- **ABOUT THIS EXERCISE**: As the answer, set down the lines below from the one containing "8, relaxed in r2SCAN" through the one containing "Co -1.857 1.859 -7.156", exactly and inclusively, and no others.

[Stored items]
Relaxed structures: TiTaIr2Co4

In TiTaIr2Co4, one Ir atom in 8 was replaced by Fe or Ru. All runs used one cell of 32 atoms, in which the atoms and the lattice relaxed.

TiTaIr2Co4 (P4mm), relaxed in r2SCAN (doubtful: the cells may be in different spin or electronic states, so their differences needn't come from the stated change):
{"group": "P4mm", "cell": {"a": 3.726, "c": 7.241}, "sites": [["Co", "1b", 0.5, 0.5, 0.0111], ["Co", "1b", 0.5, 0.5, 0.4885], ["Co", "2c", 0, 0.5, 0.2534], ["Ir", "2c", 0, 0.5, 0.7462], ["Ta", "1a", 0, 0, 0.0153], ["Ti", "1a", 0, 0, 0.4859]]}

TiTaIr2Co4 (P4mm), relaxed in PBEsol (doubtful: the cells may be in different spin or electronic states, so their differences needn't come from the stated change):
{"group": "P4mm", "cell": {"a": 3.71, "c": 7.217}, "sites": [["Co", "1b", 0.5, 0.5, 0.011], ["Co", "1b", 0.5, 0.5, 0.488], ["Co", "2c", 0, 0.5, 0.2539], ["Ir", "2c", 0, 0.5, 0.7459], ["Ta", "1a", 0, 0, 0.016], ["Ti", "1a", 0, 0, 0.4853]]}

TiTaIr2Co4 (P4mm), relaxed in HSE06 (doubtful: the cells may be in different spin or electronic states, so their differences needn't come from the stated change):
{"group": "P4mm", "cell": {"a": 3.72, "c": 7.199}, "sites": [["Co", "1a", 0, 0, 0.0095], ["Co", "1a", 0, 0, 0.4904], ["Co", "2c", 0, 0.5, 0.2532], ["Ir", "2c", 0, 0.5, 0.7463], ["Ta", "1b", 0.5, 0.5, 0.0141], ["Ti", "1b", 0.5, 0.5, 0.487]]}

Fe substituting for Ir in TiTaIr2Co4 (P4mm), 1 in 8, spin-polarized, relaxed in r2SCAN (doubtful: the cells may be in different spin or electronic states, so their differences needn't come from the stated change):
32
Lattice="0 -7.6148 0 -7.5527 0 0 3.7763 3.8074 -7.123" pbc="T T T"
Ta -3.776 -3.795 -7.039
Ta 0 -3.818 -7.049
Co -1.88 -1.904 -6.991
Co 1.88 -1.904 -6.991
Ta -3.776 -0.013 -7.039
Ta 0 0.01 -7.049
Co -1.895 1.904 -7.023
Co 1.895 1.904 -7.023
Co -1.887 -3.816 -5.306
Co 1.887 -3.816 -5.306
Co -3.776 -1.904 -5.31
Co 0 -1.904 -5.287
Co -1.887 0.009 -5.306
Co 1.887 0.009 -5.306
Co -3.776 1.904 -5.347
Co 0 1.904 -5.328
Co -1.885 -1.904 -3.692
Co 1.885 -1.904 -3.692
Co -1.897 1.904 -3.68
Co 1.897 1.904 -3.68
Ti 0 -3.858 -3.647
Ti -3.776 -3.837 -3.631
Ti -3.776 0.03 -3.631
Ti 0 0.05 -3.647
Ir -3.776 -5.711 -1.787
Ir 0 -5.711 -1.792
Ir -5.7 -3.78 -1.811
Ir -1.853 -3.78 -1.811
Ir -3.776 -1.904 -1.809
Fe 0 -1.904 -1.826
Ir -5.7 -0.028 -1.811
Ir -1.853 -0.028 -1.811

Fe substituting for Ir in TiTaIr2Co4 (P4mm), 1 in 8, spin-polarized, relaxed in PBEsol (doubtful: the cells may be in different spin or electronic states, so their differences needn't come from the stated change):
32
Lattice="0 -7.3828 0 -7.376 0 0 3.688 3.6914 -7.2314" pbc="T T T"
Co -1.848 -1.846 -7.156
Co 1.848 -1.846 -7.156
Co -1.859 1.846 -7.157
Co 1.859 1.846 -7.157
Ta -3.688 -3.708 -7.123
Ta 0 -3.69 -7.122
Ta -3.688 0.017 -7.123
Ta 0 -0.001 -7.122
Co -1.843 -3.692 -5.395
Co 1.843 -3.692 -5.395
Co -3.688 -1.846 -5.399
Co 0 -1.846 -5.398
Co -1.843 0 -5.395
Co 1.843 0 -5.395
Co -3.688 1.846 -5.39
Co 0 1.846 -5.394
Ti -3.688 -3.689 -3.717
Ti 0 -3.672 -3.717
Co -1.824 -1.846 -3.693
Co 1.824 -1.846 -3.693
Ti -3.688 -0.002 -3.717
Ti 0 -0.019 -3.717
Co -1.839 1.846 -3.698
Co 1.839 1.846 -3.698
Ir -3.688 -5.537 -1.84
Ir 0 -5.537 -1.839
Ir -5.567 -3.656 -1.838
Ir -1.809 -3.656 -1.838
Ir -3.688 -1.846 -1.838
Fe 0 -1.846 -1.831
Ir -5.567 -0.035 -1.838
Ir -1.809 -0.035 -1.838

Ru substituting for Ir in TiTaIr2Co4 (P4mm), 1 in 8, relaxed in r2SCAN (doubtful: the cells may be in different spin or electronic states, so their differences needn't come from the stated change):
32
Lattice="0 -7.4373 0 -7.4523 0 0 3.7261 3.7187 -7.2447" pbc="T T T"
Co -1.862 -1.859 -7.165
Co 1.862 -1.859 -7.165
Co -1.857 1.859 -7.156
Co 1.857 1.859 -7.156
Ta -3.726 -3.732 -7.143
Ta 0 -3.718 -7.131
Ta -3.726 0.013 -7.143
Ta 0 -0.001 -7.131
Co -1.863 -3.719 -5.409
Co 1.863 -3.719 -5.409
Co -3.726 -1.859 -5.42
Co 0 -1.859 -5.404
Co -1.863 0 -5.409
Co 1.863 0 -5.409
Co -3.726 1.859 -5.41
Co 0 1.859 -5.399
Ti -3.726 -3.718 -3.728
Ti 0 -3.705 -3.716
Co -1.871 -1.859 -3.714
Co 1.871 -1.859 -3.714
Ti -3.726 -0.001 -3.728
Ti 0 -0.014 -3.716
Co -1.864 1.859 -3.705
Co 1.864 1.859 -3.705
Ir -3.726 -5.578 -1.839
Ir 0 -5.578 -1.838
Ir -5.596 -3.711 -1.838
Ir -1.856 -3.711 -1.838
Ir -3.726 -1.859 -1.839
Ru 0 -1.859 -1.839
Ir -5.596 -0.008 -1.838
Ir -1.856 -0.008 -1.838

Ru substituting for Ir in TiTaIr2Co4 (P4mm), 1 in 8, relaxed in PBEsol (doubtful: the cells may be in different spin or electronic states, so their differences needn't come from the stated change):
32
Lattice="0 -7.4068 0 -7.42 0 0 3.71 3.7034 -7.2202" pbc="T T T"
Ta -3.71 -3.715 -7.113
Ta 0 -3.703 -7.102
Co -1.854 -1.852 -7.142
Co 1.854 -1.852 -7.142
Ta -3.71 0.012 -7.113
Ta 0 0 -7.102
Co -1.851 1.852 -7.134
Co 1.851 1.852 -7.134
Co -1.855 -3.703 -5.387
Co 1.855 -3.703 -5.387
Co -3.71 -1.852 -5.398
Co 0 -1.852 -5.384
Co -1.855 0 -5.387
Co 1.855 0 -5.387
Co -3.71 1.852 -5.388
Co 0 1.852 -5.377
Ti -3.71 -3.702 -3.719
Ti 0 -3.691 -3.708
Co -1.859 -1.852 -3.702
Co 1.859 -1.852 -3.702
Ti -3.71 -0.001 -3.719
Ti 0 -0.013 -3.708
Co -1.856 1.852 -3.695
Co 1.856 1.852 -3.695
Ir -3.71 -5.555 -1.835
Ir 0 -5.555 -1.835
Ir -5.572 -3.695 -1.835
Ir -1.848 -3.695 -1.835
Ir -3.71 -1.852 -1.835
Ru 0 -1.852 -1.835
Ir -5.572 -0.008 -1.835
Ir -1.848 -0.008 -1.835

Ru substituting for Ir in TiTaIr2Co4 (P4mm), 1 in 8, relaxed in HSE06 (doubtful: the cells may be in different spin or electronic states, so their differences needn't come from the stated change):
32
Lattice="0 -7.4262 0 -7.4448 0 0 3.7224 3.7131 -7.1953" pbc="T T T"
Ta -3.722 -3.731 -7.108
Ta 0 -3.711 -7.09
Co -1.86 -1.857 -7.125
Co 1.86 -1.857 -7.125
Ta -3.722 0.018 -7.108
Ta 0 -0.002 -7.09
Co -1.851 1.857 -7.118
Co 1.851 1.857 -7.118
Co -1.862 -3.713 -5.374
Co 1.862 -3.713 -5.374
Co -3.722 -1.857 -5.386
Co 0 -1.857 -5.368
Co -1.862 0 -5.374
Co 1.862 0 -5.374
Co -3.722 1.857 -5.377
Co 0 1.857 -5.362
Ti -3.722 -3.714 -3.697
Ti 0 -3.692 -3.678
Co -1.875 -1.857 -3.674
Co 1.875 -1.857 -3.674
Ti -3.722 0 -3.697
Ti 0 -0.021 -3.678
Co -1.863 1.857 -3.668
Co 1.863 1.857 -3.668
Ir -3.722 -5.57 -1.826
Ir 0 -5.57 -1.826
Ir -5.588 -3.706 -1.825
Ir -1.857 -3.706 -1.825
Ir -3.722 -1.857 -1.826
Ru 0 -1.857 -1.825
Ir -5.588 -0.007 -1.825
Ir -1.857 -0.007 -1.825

- **OUTPUT FOR THIS TASK**:
Ru substituting for Ir in TiTaIr2Co4 (P4mm), 1 in 8, relaxed in r2SCAN (doubtful: the cells may be in different spin or electronic states, so their differences needn't come from the stated change):
32
Lattice="0 -7.4373 0 -7.4523 0 0 3.7261 3.7187 -7.2447" pbc="T T T"
Co -1.862 -1.859 -7.165
Co 1.862 -1.859 -7.165
Co -1.857 1.859 -7.156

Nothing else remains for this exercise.